The U.S. Department of Transportation has awarded $27.8 million in Federal Railroad Administration funds to support ongoing efforts by the private sector to bring Superconducting Magnetic Levitation (SCMaglev) trains to the Northeast region.
The Baltimore-Washington corridor was 1 of 3 corridors in the United States eligible to apply for these funds for Maglev projects. The Maryland application for the federal grant was submitted in April with the understanding that the Japanese government will be a source of significant financial backing for the project, along with private-sector support from Baltimore-Washington Rapid Rail LLC.
“The ability to travel between Baltimore and Washington, D.C. in only 15 minutes will be absolutely transformative, not just for these two cities, but for our entire state. This grant will go a long way in helping us determine our next steps in this transportation and economic development opportunity.”Governor Larry Hogan said.
“We are very pleased to see this funding announced. Working with the United States Government, the State of Maryland and Baltimore-Washington Rapid Rail, we will prove that this cutting-edge Japanese technology will be a great asset to the busy Northeast Corridor.”said Japanese Ambassador Kenichirō Sasae.

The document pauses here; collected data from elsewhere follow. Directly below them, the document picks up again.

Relaxed structures from a DFT study of interstitial Ni in BN (P63/mmc)

They can include metastable forms and reference structures, such as a clean host or a free molecule. Learned potentials proposed many of the starting structures, and made any amorphous part.

A periodic cell (B48N48Ni, charge -1, net moment 1 μB), relaxed in r2SCAN+rVV10 with forces of up to 0.21 eV/Å left:
97
Lattice="3.7508 -6.4965 6.5286 -7.5016 0 6.5286 -5.001 -8.662 0" pbc="T T T"
N -6.225 -7.941 1.617
B -4.981 -7.208 1.646
N -4.982 -5.767 1.632
N -3.725 -3.606 1.603
N -2.479 -1.443 1.636
B -3.729 -9.38 1.684
N -3.731 -7.936 1.682
B -2.48 -7.216 1.696
N -2.481 -5.774 1.702
B -3.731 -5.047 1.652
B -1.231 -5.049 1.706
N -1.226 -3.607 1.703
B -2.477 -2.887 1.651
B 0.023 -2.882 1.683
N 0.022 -1.438 1.686
B -1.23 -0.718 1.654
B -6.289 -3.613 4.848
B -3.759 -12.235 4.866
N -5.011 -11.515 4.865
N -2.509 -11.513 4.854
B -7.516 -10.076 4.904
B -5.013 -10.073 4.876
B -2.513 -10.07 4.869
N -8.765 -9.357 4.919
N -6.264 -9.355 4.903
N -3.764 -9.351 4.862
N -1.266 -9.346 4.876
B -3.766 -7.908 4.909
B -1.266 -7.902 4.889
N -2.516 -7.183 4.894
N -0.018 -7.179 4.905
B -2.517 -5.738 4.909
B -0.014 -5.738 4.888
N -3.763 -5.023 4.949
N -1.262 -5.015 4.89
N 1.236 -5.015 4.874
B -3.774 -3.575 4.914
B -1.263 -3.572 4.885
N -5.013 -2.859 4.889
N -2.513 -2.856 4.896
B -5.016 -1.426 4.913
B -8.765 -7.915 4.976
B -6.263 -7.913 4.971
N -7.514 -7.201 5.043
N -5.012 -7.194 4.976
B -5.02 -5.748 5.059
B -7.505 -5.759 5.159
N -6.253 -5.053 5.218
N -8.766 -5.036 5.161
N -7.521 -2.833 5.168
N -2.45 -10.091 7.829
N -3.723 -12.288 7.941
N -4.981 -10.097 7.984
B -3.704 -9.351 8.01
B -1.221 -9.376 7.996
N -3.724 -7.901 7.98
B -3.725 -13.713 8.062
B -4.964 -11.55 8.077
B -2.484 -11.532 8.051
B -6.228 -9.374 8.116
N -1.225 -7.929 8.062
B -4.973 -7.203 8.109
B -2.474 -7.2 8.057
B 0.022 -7.213 8.126
N -2.475 -5.76 8.139
N 0.022 -5.771 8.119
B -1.224 -5.043 8.143
N -6.226 -12.264 8.162
B -7.475 -11.544 8.184
N -9.98 -10.101 8.213
N -7.477 -10.099 8.185
B -8.729 -9.38 8.209
N -8.729 -7.936 8.222
N -6.227 -7.93 8.155
B -7.477 -7.212 8.214
N -7.481 -5.77 8.243
N -4.978 -5.764 8.19
B -6.228 -5.045 8.209
B -3.727 -5.043 8.176
N -6.231 -3.604 8.227
N -3.727 -3.6 8.201
B -4.981 -2.884 8.209
Ni -3.914 -10.212 9.793
N -8.762 -13.68 11.438
B -8.76 -12.237 11.428
B -5.015 -5.738 11.433
B -7.511 -14.408 11.459
N -6.262 -13.683 11.502
N -7.512 -11.513 11.475
B -7.517 -10.066 11.473
N -6.286 -9.338 11.539
B -6.269 -7.901 11.489
N -5.017 -7.176 11.49
N -2.513 -7.183 11.464
B -6.26 -12.24 11.557
B -5.026 -10.068 11.552
B -3.766 -7.904 11.557

A periodic cell (B48N48Ni, charge -2), relaxed in r2SCAN+rVV10:
97
Lattice="3.7508 -6.4965 6.5286 -7.5016 0 6.5286 -5.001 -8.662 0" pbc="T T T"
N -3.771 -3.596 1.582
N -1.27 -3.599 1.616
B -2.523 -2.875 1.585
B -0.022 -2.867 1.639
N -2.521 -1.434 1.573
B -3.767 -9.356 1.687
B -2.534 -7.22 1.695
N -2.52 -5.766 1.679
B -3.787 -5.05 1.681
B -1.278 -5.045 1.658
N -0.02 -1.432 1.667
B -1.272 -0.691 1.673
N -6.281 -7.937 1.77
N -3.755 -7.94 1.769
N -5.018 -5.751 1.773
B -5.016 -7.21 2.253
N -5.014 -7.213 3.87
N -3.747 -5.059 4.739
B -7.484 -10.091 4.819
B -5.008 -10.104 4.779
B -2.535 -10.081 4.849
N -6.244 -9.381 4.754
N -3.772 -9.378 4.756
B -6.144 -7.869 4.769
B -3.876 -7.868 4.765
B -1.288 -7.921 4.844
N -7.504 -7.2 4.768
N -2.515 -7.201 4.751
B -5.008 -5.9 4.763
B -7.513 -5.767 4.79
B -2.503 -5.768 4.768
N -6.268 -5.057 4.761
N -1.244 -5.045 4.845
B -6.251 -3.632 4.847
B -3.753 -3.631 4.814
B -1.253 -3.606 4.846
N -2.501 -2.886 4.837
B -3.756 -12.267 4.91
N -5.002 -11.555 4.856
N -2.511 -11.539 4.91
N -8.75 -9.378 4.862
N -1.267 -9.372 4.875
B -8.732 -7.926 4.852
N -0.013 -7.211 4.906
B -0.005 -5.768 4.901
N 1.251 -5.051 4.942
N -5.003 -2.888 4.861
B -4.994 -1.445 4.895
Ni -5.003 -7.208 6.311
N -10.016 -10.1 8.137
B -1.267 -9.374 8.139
N -1.27 -7.927 8.143
B -0.016 -7.207 8.123
N -0.021 -5.765 8.133
B -3.752 -13.716 8.219
N -6.266 -12.261 8.17
N -3.765 -12.262 8.228
B -7.514 -11.541 8.162
B -5.006 -11.544 8.204
B -2.498 -11.547 8.232
N -7.516 -10.099 8.175
N -5.016 -10.097 8.242
N -2.518 -10.092 8.166
B -8.77 -9.374 8.158
B -6.268 -9.381 8.248
B -3.76 -9.379 8.244
N -8.766 -7.934 8.167
B -7.527 -7.211 8.242
B -2.513 -7.207 8.229
N -7.521 -5.765 8.234
N -2.517 -5.762 8.218
B -6.275 -5.037 8.248
B -3.766 -5.039 8.241
B -1.263 -5.044 8.163
N -6.27 -3.598 8.182
N -3.766 -3.599 8.171
B -5.019 -2.874 8.162
N -6.277 -7.938 8.346
N -3.758 -7.934 8.343
N -5.019 -5.753 8.349
B -5.019 -7.209 8.361
N -6.253 -13.706 11.439
B -6.263 -12.262 11.437
N -5.021 -11.536 11.4
B -7.524 -10.092 11.445
B -5.012 -10.099 11.437
N -3.756 -9.384 11.441
B -7.5 -14.431 11.479
N -8.754 -13.708 11.484
B -8.765 -12.262 11.475
N -7.516 -11.539 11.456
N -6.265 -9.375 11.456
B -6.266 -7.931 11.468
B -3.752 -7.941 11.476
N -5.006 -7.216 11.491
N -2.502 -7.216 11.467
B -5.001 -5.77 11.498

A periodic cell (B48N48Ni, charge -1, net moment 1 μB), relaxed in r2SCAN+rVV10 with forces of up to 0.23 eV/Å left:
97
Lattice="3.7508 -6.4965 6.5286 -7.5016 0 6.5286 -5.001 -8.662 0" pbc="T T T"
B -3.768 -9.373 1.587
N -6.273 -7.93 1.552
N -3.767 -7.931 1.551
B -5.019 -7.209 1.569
B -2.518 -7.211 1.605
N -5.017 -5.764 1.557
N -2.515 -5.766 1.603
B -3.766 -5.044 1.585
N -3.766 -3.6 1.603
N -1.266 -3.6 1.629
B -2.516 -2.879 1.605
B -0.017 -2.875 1.64
N -2.518 -1.435 1.594
N -0.019 -1.433 1.587
B -1.269 -0.71 1.574
B -1.262 -5.047 1.658
N -5.007 -7.213 4.339
N -6.258 -9.391 4.728
N -3.755 -9.392 4.729
B -6.247 -7.928 4.716
B -3.767 -7.929 4.714
N -7.521 -7.207 4.744
N -2.494 -7.207 4.747
B -7.503 -10.101 4.817
B -5.007 -10.106 4.76
B -2.512 -10.1 4.837
B -8.756 -7.931 4.842
B -7.514 -5.766 4.785
B -5.009 -5.787 4.752
B -2.503 -5.766 4.782
N -6.27 -5.04 4.768
N -3.747 -5.041 4.755
B -3.755 -3.61 4.832
N -2.505 -2.883 4.849
B -3.757 -12.266 4.905
N -5.006 -11.548 4.853
N -2.506 -11.545 4.903
N -8.757 -9.378 4.86
N -1.258 -9.376 4.876
B -1.259 -7.929 4.852
N -0.005 -7.21 4.93
B -0.006 -5.768 4.921
N -1.252 -5.045 4.868
B -6.261 -3.609 4.863
B -1.256 -3.604 4.859
N -5.007 -2.883 4.877
B -5.004 -1.441 4.903
N 1.245 -5.046 4.952
Ni -4.999 -7.239 6.262
B -3.771 -13.704 8.12
N -3.769 -12.26 8.142
B -2.515 -11.54 8.14
N -6.269 -12.261 8.209
B -7.52 -11.538 8.234
B -5.019 -11.535 8.201
N -10.02 -10.095 8.153
N -7.523 -10.098 8.245
N -2.513 -10.099 8.204
B -8.77 -9.374 8.199
B -1.265 -9.375 8.184
N -8.774 -7.932 8.202
N -1.262 -7.932 8.222
B -0.017 -7.209 8.161
N -0.02 -5.765 8.153
B -1.273 -5.045 8.214
N -6.271 -3.593 8.243
B -5.019 -2.875 8.222
N -5.018 -10.097 8.279
B -6.275 -9.373 8.329
B -3.76 -9.374 8.312
B -7.523 -7.215 8.316
B -5.021 -7.201 8.269
B -2.514 -7.214 8.324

The Baltimore-Washington SCMaglev project is a privately sponsored initiative led by the Baltimore-Washington Rapid Rail, which envisions a 15-minute ride between downtown Baltimore and downtown Washington, D.C., with interim stops at Baltimore/Washington International Thurgood Marshall Airport, Philadelphia International Airport and Newark Liberty International Airport.
“The SCMaglev project has the opportunity to transform not only Baltimore but the entire Northeast corridor. We are excited for the help of the State of Maryland and the federal government to make this project a reality.”said Wayne Rogers, chairman and CEO for Baltimore-Washington Rapid Rail.
Because the application needed to come through a public agency, the Maryland Department of Transportation and the Maryland Economic Development Corporation applied as co-applicants on behalf of Baltimore-Washington Rapid Rail. Pursuing Federal Railroad Administration funding did not require state funds or matching state funds from the Maryland Transportation Trust Fund, nor does it come at the expense of other planned projects in the Maryland Department of Transportation’s six-year capital program.
With the grant funds now awarded, Baltimore-Washington Rapid Rail can move forward to initiate planning and engineering analysis and review compliance and permitting.